Spc. Hilda Clayton of the 55th Signal Company was taking photos of a live-fire training exercise in Laghman province, Afghanistan, in 2013 when a mortar round accidentally exploded in its tube. Her camera caught the exact moment of the explosion, which also killed an Afghan army photojournalist she was training at the time.

Clayton was kneeling in front of the mortar when it exploded, and the released photo shows exactly what she saw at that moment.

Spc. Hilda Clayton captures the moment a mortar round explodes in its tube. Source: U.S. Army/Spc. Hilda Clayton

Her lens is seen in the bottom left corner of a second photo captured by the photojournalist she was training.

Afghan soldiers the moment a mortar round accidentally went off in its tube. Taken by an Afghan Army photographer. Source: U.S. Army

“Clayton’s death symbolizes how female soldiers are increasingly exposed to hazardous situations in training and in combat on par with their male counterparts,” said an Army statement.

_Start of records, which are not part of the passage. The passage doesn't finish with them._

DFT results

| crystal | space group | theory | result |
|---|---|---|---|
| Sr2Au9Bi | R-3m | r²SCAN | interband ε_2 at 3 eV 8.6; interband ε_2 at 5 eV 5.5 |
| Sc2GeSb | Cmcm | r²SCAN | interband ε_2 at 3 eV 14; interband ε_2 at 5 eV 8.9 |
| Hf2Cu3Ga | Fmmm | r²SCAN | interband ε_2 at 0.5 eV 55; interband ε_2 at 0.75 eV 29; interband ε_2 at 1 eV 24; interband ε_2 at 1.25 eV 20; interband ε_2 at 1.5 eV 18; interband ε_2 at 2 eV 16 |
| FeIr4Ga3 | P4/mmm | r²SCAN | interband ε_2 at 0.5 eV 26; interband ε_2 at 0.75 eV 22; interband ε_2 at 1 eV 22; interband ε_2 at 1.25 eV 23; interband ε_2 at 1.5 eV 22; interband ε_2 at 2 eV 18 |
| CaMg2Cu | Cmcm | r²SCAN | interband ε_2 at 3 eV 4.1; interband ε_2 at 5 eV 3.1 |
| Sr2GaGe | Amm2 | r²SCAN | interband ε_2 at 3 eV 12; interband ε_2 at 5 eV 5.2 |
| Ba4ScNb3O12 | Im-3m | r²SCAN | interband ε_2 at 3 eV 0.24; interband ε_2 at 5 eV 4.4 |
| LaRhGa4Ge2 | P4/mmm | r²SCAN | interband ε_2 at 3 eV 18; interband ε_2 at 5 eV 8.7 |
| Zr3NbN4 | R-3m | r²SCAN | interband ε_2 at 0.5 eV 98; interband ε_2 at 0.75 eV 59; interband ε_2 at 1 eV 28; interband ε_2 at 1.25 eV 12; interband ε_2 at 1.5 eV 6.1; interband ε_2 at 2 eV 2.6 |
| Pt12Zn3Ge | P4/mmm | r²SCAN | interband ε_2 at 0.5 eV 50; interband ε_2 at 0.75 eV 41; interband ε_2 at 1 eV 36; interband ε_2 at 1.25 eV 32; interband ε_2 at 1.5 eV 29; interband ε_2 at 2 eV 43 |
| CuAu8Ga2 | C2/m | r²SCAN | interband ε_2 at 0.5 eV 72; interband ε_2 at 0.75 eV 53; interband ε_2 at 1 eV 34; interband ε_2 at 1.25 eV 28; interband ε_2 at 1.5 eV 21; interband ε_2 at 2 eV 14 |
| YbZrAs2 | R-3m | r²SCAN | interband ε_2 at 0.5 eV 37; interband ε_2 at 0.75 eV 35; interband ε_2 at 1 eV 20; interband ε_2 at 1.25 eV 11; interband ε_2 at 1.5 eV 12; interband ε_2 at 2 eV 13 |
| Sc5SeS5 | C2/m | r²SCAN | interband ε_2 at 3 eV 1.3; interband ε_2 at 5 eV 6.7 |
| SrPtP | P2_13 | r²SCAN | interband ε_2 at 0.5 eV 36; interband ε_2 at 0.75 eV 41; interband ε_2 at 1 eV 28; interband ε_2 at 1.25 eV 13; interband ε_2 at 1.5 eV 10; interband ε_2 at 2 eV 9.1 |
| MgIr4B4 | P4_2/n | r²SCAN | interband ε_2 at 0.5 eV 11; interband ε_2 at 0.75 eV 7.7; interband ε_2 at 1 eV 11; interband ε_2 at 1.25 eV 19; interband ε_2 at 1.5 eV 18; interband ε_2 at 2 eV 14 |
| Zr2RuGe2 | C2/m | r²SCAN | interband ε_2 at 0.5 eV 40; interband ε_2 at 0.75 eV 42; interband ε_2 at 1 eV 29; interband ε_2 at 1.25 eV 23; interband ε_2 at 1.5 eV 20; interband ε_2 at 2 eV 21 |
| Ti3VC2Sb2 | P3m1 | r²SCAN | interband ε_2 at 3 eV 12; interband ε_2 at 5 eV 14 |
| Zr4IrPd | P4/mcc | r²SCAN | interband ε_2 at 3 eV 12; interband ε_2 at 5 eV 10 |
| Pd5Pt6Sb | Immm | r²SCAN | interband ε_2 at 3 eV 12; interband ε_2 at 5 eV 5.3 |
| Ca4Ga2Sn5 | P2/m | r²SCAN | interband ε_2 at 0.5 eV 84; interband ε_2 at 0.75 eV 58; interband ε_2 at 1 eV 51; interband ε_2 at 1.25 eV 37; interband ε_2 at 1.5 eV 30; interband ε_2 at 2 eV 18 |
| PdAg3 | I4/mmm | r²SCAN | interband ε_2 at 3 eV 7.7; interband ε_2 at 5 eV 3.9 |
| NiGe2 (nickel digermanide) | Cmce | r²SCAN | interband ε_2 at 0.5 eV 61; interband ε_2 at 0.75 eV 39; interband ε_2 at 1 eV 33; interband ε_2 at 1.25 eV 27; interband ε_2 at 1.5 eV 23; interband ε_2 at 2 eV 27 |
| CaAu2Al2 | P4/nmm | r²SCAN | interband ε_2 at 0.5 eV 101; interband ε_2 at 0.75 eV 77; interband ε_2 at 1 eV 40; interband ε_2 at 1.25 eV 23; interband ε_2 at 1.5 eV 20; interband ε_2 at 2 eV 12 |
| Sc2HfNiIr2Al3 | Amm2 | r²SCAN | interband ε_2 at 0.5 eV 60; interband ε_2 at 0.75 eV 44; interband ε_2 at 1 eV 32; interband ε_2 at 1.25 eV 28; interband ε_2 at 1.5 eV 22; interband ε_2 at 2 eV 18 |
| PbZr2O2 | I4/mmm | r²SCAN | interband ε_2 at 3 eV 15; interband ε_2 at 5 eV 6.3 |
| Ba2GeSbAs | P2_1/m | r2SCAN+rVV10 | interband ε_2 at 3 eV 9.4; interband ε_2 at 5 eV 7.8 |
| MgZrNiZn | F-43m | r²SCAN | interband ε_2 at 0.5 eV 39; interband ε_2 at 0.75 eV 63; interband ε_2 at 1 eV 45; interband ε_2 at 1.25 eV 33; interband ε_2 at 1.5 eV 18; interband ε_2 at 2 eV 13 |
| YSc2Cu2Ga2 | R-3m | r²SCAN | interband ε_2 at 0.5 eV 13; interband ε_2 at 0.75 eV 26; interband ε_2 at 1 eV 44; interband ε_2 at 1.25 eV 35; interband ε_2 at 1.5 eV 29; interband ε_2 at 2 eV 17 |
| Y3GeOS | P2_1/m | r²SCAN | interband ε_2 at 3 eV 6.3; interband ε_2 at 5 eV 5.8 |
| Mg2Al | P-62m | r²SCAN | interband ε_2 at 3 eV 6.2; interband ε_2 at 5 eV 1.1 |
| UCo4B4 | P42/nmc | r²SCAN | interband ε_2 at 0.5 eV 46; interband ε_2 at 0.75 eV 37; interband ε_2 at 1 eV 36; interband ε_2 at 1.25 eV 30; interband ε_2 at 1.5 eV 28; interband ε_2 at 2 eV 28 |
| VCrMn2 | P4/mmm | r²SCAN | interband ε_2 at 0.5 eV 17; interband ε_2 at 0.75 eV 11; interband ε_2 at 1 eV 9.8; interband ε_2 at 1.25 eV 14; interband ε_2 at 1.5 eV 16; interband ε_2 at 2 eV 17 |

Spc. Hilda I. Clayton, 22, was the first combat documentation and production specialist to be killed in Afghanistan. Source: U.S. Army

Combat camera soldiers are trained to accompany combat soldiers in order to document the history of their operations.

The Army added Clayton’s name to Fort Meade’s Defense Information School Hall of Heroes and named an award for Combat Camera’s yearly competition after her.